There’s a certain novelty to travel food, especially when you’re moving between restaurants, airports, and packaged meals. But that novelty wears thin the moment your final boarding pass is scanned and you realise you’re 18,500 kilometres and 27 hours away from your own pantry. So once I was back on solid ground after a wonderful trip to the UK, it was no surprise I found myself itching to tie on an apron and start cooking something homemade.
Of course, returning home to a nearly bare fridge was its own kind of challenge. But it pushed me to reach for an old favourite: Jo Seager’s trusty chocolate chip muffin recipe. It’s one I’ve leaned on many times when visitors are due and I want to fill the kitchen with the smell of something fresh and moreish.
The only problem? No chocolate chips in sight.
Foiled, but only briefly, I got creative. A quick dig through the pantry turned up a bag of desiccated coconut strands.

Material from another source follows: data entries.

With scalar-relativistic CCSD(T), we obtain for an isolated pair of neutral Be and Ba atoms (lowest electronic state found, head-on collision, by centre-of-mass energy) (remark: not checked against measurements; less sure, as one determinant describes the pair poorly) a classical turning point at 3 eV of 1.995 Å and a classical turning point at 10 eV of 1.521 Å.
Calculations on the Li–Pb pair (neutral atoms, isolated) (collision: head-on, energy: CM frame, electronic state: lowest found) with scalar-relativistic ωB97M-V (remark: not checked against measurements) yield a classical turning point at 300 eV of 0.567 Å, a classical turning point at 1000 eV of 0.3669 Å and a classical turning point at 3000 eV of 0.2284 Å.
Calculations on the Cl–Zn pair (neutral atoms, isolated) (collision: head-on, energy: CM frame, electronic state: lowest found) with scalar-relativistic CCSD(T) (remark: not checked against measurements) yield a classical turning point at 1000 eV of 0.4984 Å and a classical turning point at 3000 eV of 0.331 Å.
With scalar-relativistic r2SCAN, we obtain for the N–S pair (neutral atoms, isolated) (collision: head-on, energy: CM frame, electronic state: lowest found) (remark: not checked against measurements) a classical turning point at 1 eV of 1.168 Å, a classical turning point at 3 eV of 1.133 Å, a classical turning point at 10 eV of 1.049 Å, a classical turning point at 30 eV of 0.922 Å, a classical turning point at 100 eV of 0.731 Å and a classical turning point at 300 eV of 0.505 Å.
With scalar-relativistic MP2, we obtain for the Mo–Pb pair (neutral atoms, isolated) (collision: head-on, energy: CM frame, electronic state: lowest found) (remark: not checked against measurements; lacks spin-orbit coupling, which matters here) a classical turning point at 1 eV of 2.178 Å, a classical turning point at 3 eV of 2.033 Å, a classical turning point at 10 eV of 1.809 Å, a classical turning point at 30 eV of 1.563 Å and a classical turning point at 100 eV of 1.258 Å.
With scalar-relativistic MP2, we obtain for the Na–Cs pair (neutral atoms, isolated) (collision: head-on, energy: CM frame, electronic state: lowest found) (remark: not checked against measurements) a classical turning point at 1000 eV of 0.526 Å.
With scalar-relativistic LDA, we obtain for an isolated pair of neutral H and Bi atoms (lowest electronic state found, head-on collision, by centre-of-mass energy) (remark: not checked against measurements) a classical turning point at 300 eV of 0.390 Å, a classical turning point at 1000 eV of 0.232 Å and a classical turning point at 3000 eV of 0.1348 Å.
Calculations on the Kr–Sn pair (neutral atoms, isolated) (collision: head-on, energy: CM frame, electronic state: lowest found) with scalar-relativistic Hartree-Fock (remark: not checked against measurements) yield a classical turning point at 1000 eV of 0.682 Å and a classical turning point at 3000 eV of 0.4789 Å.
With scalar-relativistic LDA, we obtain for the Ru–W pair (neutral atoms, isolated) (collision: head-on, energy: CM frame, electronic state: lowest found) (remark: not checked against measurements) a classical turning point at 300 eV of 0.938 Å, a classical turning point at 1000 eV of 0.715 Å and a classical turning point at 3000 eV of 0.528 Å.
Calculations on the Se–Cs pair (neutral atoms, isolated) (collision: head-on, energy: CM frame, electronic state: lowest found) with scalar-relativistic Hartree-Fock (remark: not checked against measurements) yield a classical turning point at 1 eV of 2.338 Å, a classical turning point at 3 eV of 2.169 Å, a classical turning point at 10 eV of 1.876 Å, a classical turning point at 30 eV of 1.564 Å, a classical turning point at 100 eV of 1.231 Å and a classical turning point at 300 eV of 0.942 Å.
With scalar-relativistic MP2, we obtain for the H–Ti pair (neutral atoms, isolated) (collision: head-on, energy: CM frame, electronic state: lowest found) (remark: not checked against measurements) a classical turning point at 1 eV of 1.193 Å, a classical turning point at 3 eV of 1.082 Å, a classical turning point at 10 eV of 0.866 Å, a classical turning point at 30 eV of 0.647 Å, a classical turning point at 100 eV of 0.4383 Å and a classical turning point at 300 eV of 0.2786 Å.
Calculations on an isolated pair of neutral F and Pt atoms (lowest electronic state found, head-on collision, by centre-of-mass energy) with scalar-relativistic LDA (remark: not checked against measurements) yield a classical turning point at 1000 eV of 0.506 Å and a classical turning point at 3000 eV of 0.345 Å.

I folded them into the base batter, which gave the muffins a beautifully moist texture with a subtle tropical flavour.
But the real stroke of luck was the jar of Morello cherry fruit preserve tucked behind the marmalade. A generous spoonful placed in the centre of each muffin before baking turned them into soft, jammy delights with a pop of tart sweetness. The tropical coconut with that sharp cherry centre was unexpectedly perfect. And just like that, my Jammy Coconut Muffins were born.

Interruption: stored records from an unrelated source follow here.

Computed values

- Ba2ScTaO6 (space group P4/mmm, #123): SOGGA elastic stiffness coefficient c33 337.6 GPa, elastic stiffness coefficient c44 95.94 GPa, Poisson's ratio (Voigt–Reuss–Hill average) 0.240, longitudinal sound velocity v_l (polycrystalline) 6.408 km s⁻¹, aggregate shear-wave velocity V_S 3.749 km s⁻¹, θ_D^el 516.8 K
- SrInAlSe4 (space group P4/nbm): PBEsol elastic stiffness coefficient c33 85.81 GPa, elastic stiffness coefficient c44 14.28 GPa, highest Γ-point phonon frequency of the simulation cell 374.1 cm-1, Poisson's ratio (Voigt–Reuss–Hill average) 0.265, longitudinal sound velocity v_l (polycrystalline) 3.429 km s⁻¹, aggregate shear-wave velocity V_S 1.938 km s⁻¹
- VTa4NbC6 (space group P3m1, #156): PBEsol elastic stiffness coefficient c33 565.8 GPa, elastic stiffness coefficient c44 260.3 GPa, Poisson's ratio (Voigt–Reuss–Hill average) 0.228, longitudinal sound velocity v_l (polycrystalline) 7.166 km s⁻¹, aggregate shear-wave velocity V_S 4.254 km s⁻¹, θ_D^el 638.3 K
- Li2InAlTe4 (space group I-4, #82): HSE12 elastic stiffness coefficient c33 42.51 GPa, elastic stiffness coefficient c44 19.68 GPa, highest Γ-point phonon frequency of the simulation cell 329.8 cm-1, Poisson's ratio (Voigt–Reuss–Hill average) 0.295, longitudinal sound velocity v_l (polycrystalline) 3.261 km s⁻¹, aggregate shear-wave velocity V_S 1.760 km s⁻¹
- SrGaAlS4 (space group P4/nbm, #125): PBEsol elastic stiffness coefficient c33 118.2 GPa, elastic stiffness coefficient c44 21.52 GPa, highest Γ-point phonon frequency of the simulation cell 461.2 cm-1, Poisson's ratio (Voigt–Reuss–Hill average) 0.246, longitudinal sound velocity v_l (polycrystalline) 4.655 km s⁻¹, aggregate shear-wave velocity V_S 2.702 km s⁻¹
- Zr2SnAsTe2 (space group P-4m2): rVV10 elastic stiffness coefficient c33 119.2 GPa, elastic stiffness coefficient c44 41.97 GPa, Poisson's ratio (Voigt–Reuss–Hill average) 0.303, longitudinal sound velocity v_l (polycrystalline) 4.241 km s⁻¹, aggregate shear-wave velocity V_S 2.254 km s⁻¹, θ_D^el 258.7 K
- NiB4 (space group R-3m, #166): HSE06 elastic stiffness coefficient c33 550.5 GPa, elastic stiffness coefficient c44 227.6 GPa, Poisson's ratio (Voigt–Reuss–Hill average) 0.223, longitudinal sound velocity v_l (polycrystalline) 10.34 km s⁻¹, aggregate shear-wave velocity V_S 6.176 km s⁻¹, θ_D^el 1054 K
- BaHfN2 (space group I-42d): PBEsol elastic stiffness coefficient c33 80.59 GPa, elastic stiffness coefficient c44 38.43 GPa, highest Γ-point phonon frequency of the simulation cell 814.5 cm-1, Poisson's ratio (Voigt–Reuss–Hill average) 0.348, longitudinal sound velocity v_l (polycrystalline) 4.122 km s⁻¹, aggregate shear-wave velocity V_S 1.992 km s⁻¹
- Ca2Cu3Sn (space group R-3m): PBEsol elastic stiffness coefficient c33 122.7 GPa, elastic stiffness coefficient c44 32.67 GPa, orientationally averaged unscreened plasma frequency 4.806 eV, ħω_p,ab 4.360 eV, Drude ħω_p (c-axis component) 5.592 eV, mean ρ_0 × λ over crystal directions 14.02 10⁻¹⁶ Ω m²
- V3Mo3Pd2 (space group R32, #155): PBEsol elastic stiffness coefficient c33 330.4 GPa, elastic stiffness coefficient c44 118.1 GPa, Poisson's ratio (Voigt–Reuss–Hill average) 0.336, longitudinal sound velocity v_l (polycrystalline) 6.147 km s⁻¹, aggregate shear-wave velocity V_S 3.058 km s⁻¹, θ_D^el 421.2 K
- MgCd2Sn (space group P4/mmm, #123): PBEsol elastic stiffness coefficient c33 75.96 GPa, elastic stiffness coefficient c44 10.88 GPa, Poisson's ratio (Voigt–Reuss–Hill average) 0.390, longitudinal sound velocity v_l (polycrystalline) 3.208 km s⁻¹, aggregate shear-wave velocity V_S 1.361 km s⁻¹, θ_D^el 163.1 K
- SrLi2O2 (space group I41/amd): BEEF-vdW elastic stiffness coefficient c33 155.0 GPa, elastic stiffness coefficient c44 40.87 GPa, Poisson's ratio (Voigt–Reuss–Hill average) 0.254, longitudinal sound velocity v_l (polycrystalline) 6.023 km s⁻¹, aggregate shear-wave velocity V_S 3.461 km s⁻¹, θ_D^el 473.0 K
- Y3NiAg2 (space group P4/mmm, #123): PBEsol elastic stiffness coefficient c33 116.9 GPa, elastic stiffness coefficient c44 31.73 GPa, Poisson's ratio (Voigt–Reuss–Hill average) 0.331, longitudinal sound velocity v_l (polycrystalline) 4.172 km s⁻¹, aggregate shear-wave velocity V_S 2.096 km s⁻¹, θ_D^el 251.8 K
- Ca2RhN2 (space group I4/mmm): PBEsol elastic stiffness coefficient c33 244.5 GPa, elastic stiffness coefficient c44 46.80 GPa, orientationally averaged unscreened plasma frequency 3.166 eV, ħω_p,ab 2.839 eV, Drude ħω_p (c-axis component) 3.735 eV, mean ρ_0 × λ over crystal directions 15.16 10⁻¹⁶ Ω m²
- CaRuCoAs2 (space group I-4m2, #119): PBEsol elastic stiffness coefficient c33 43.99 GPa, elastic stiffness coefficient c44 39.82 GPa, orientationally averaged unscreened plasma frequency 3.853 eV, ħω_p,ab 3.437 eV, Drude ħω_p (c-axis component) 4.574 eV, mean ρ_0 × λ over crystal directions 15.64 10⁻¹⁶ Ω m²
- LaCuO2 (space group P6_3/mmc, #194): PBEsol elastic stiffness coefficient c33 206.8 GPa, elastic stiffness coefficient c44 10.43 GPa, Poisson's ratio (Voigt–Reuss–Hill average) 0.388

The best part? They were mixed, baked, and served in under 20 minutes. The first batch disappeared in one sitting. I had to make a second batch just to confirm they were as good as I remembered. (They were.)
Variations to try
- Swap cherry jam for raspberry, apricot or plum preserves
- Add a little lime or lemon zest to the batter for extra brightness
- Use coconut cream or milk in place of standard milk for even more tropical flavour
These muffins are a reminder that sometimes the best recipes happen when you’re not following one. A little pantry improvisation, a bit of travel inspiration, and a whole lot of home comfort in every bite.
Jammy Coconut Muffins
Makes: 12 medium sized muffins
Ingredients
- 2 cups flour
- 4 tsp baking powder
- pinch of salt
- 1/2 cup desiccated coconut
- 3/4 cup caster sugar
- 100g melted butter
- 2 eggs
- 1 tsp coconut essence
- 1 cup vanilla yoghurt
- a dash of milk
- 60g jam (any flavour, I used Morello Cherry preserve)
Method
- Preheat oven to around 200°C.
- Mix together the dry ingredients, make a well and add melted butter, eggs (beaten slightly beforehand), essence, yoghurt. Fold together until dry ingredients are moistened however don’t be tempted to over mix (or the muffins will come out tough). The mixture will be quite firm so add a dash of milk to thin slightly (1/4 cup is ample).
- In well-greased muffin tins add approximately one tablespoon of mixture – enough to half fill the each muffin tin. Carefully dob a teaspoon jam in the centre of each, then top with another tablespoon of muffin mixture so that the filling is encased.
- Bake for 12-15 minutes until cooked and golden brown.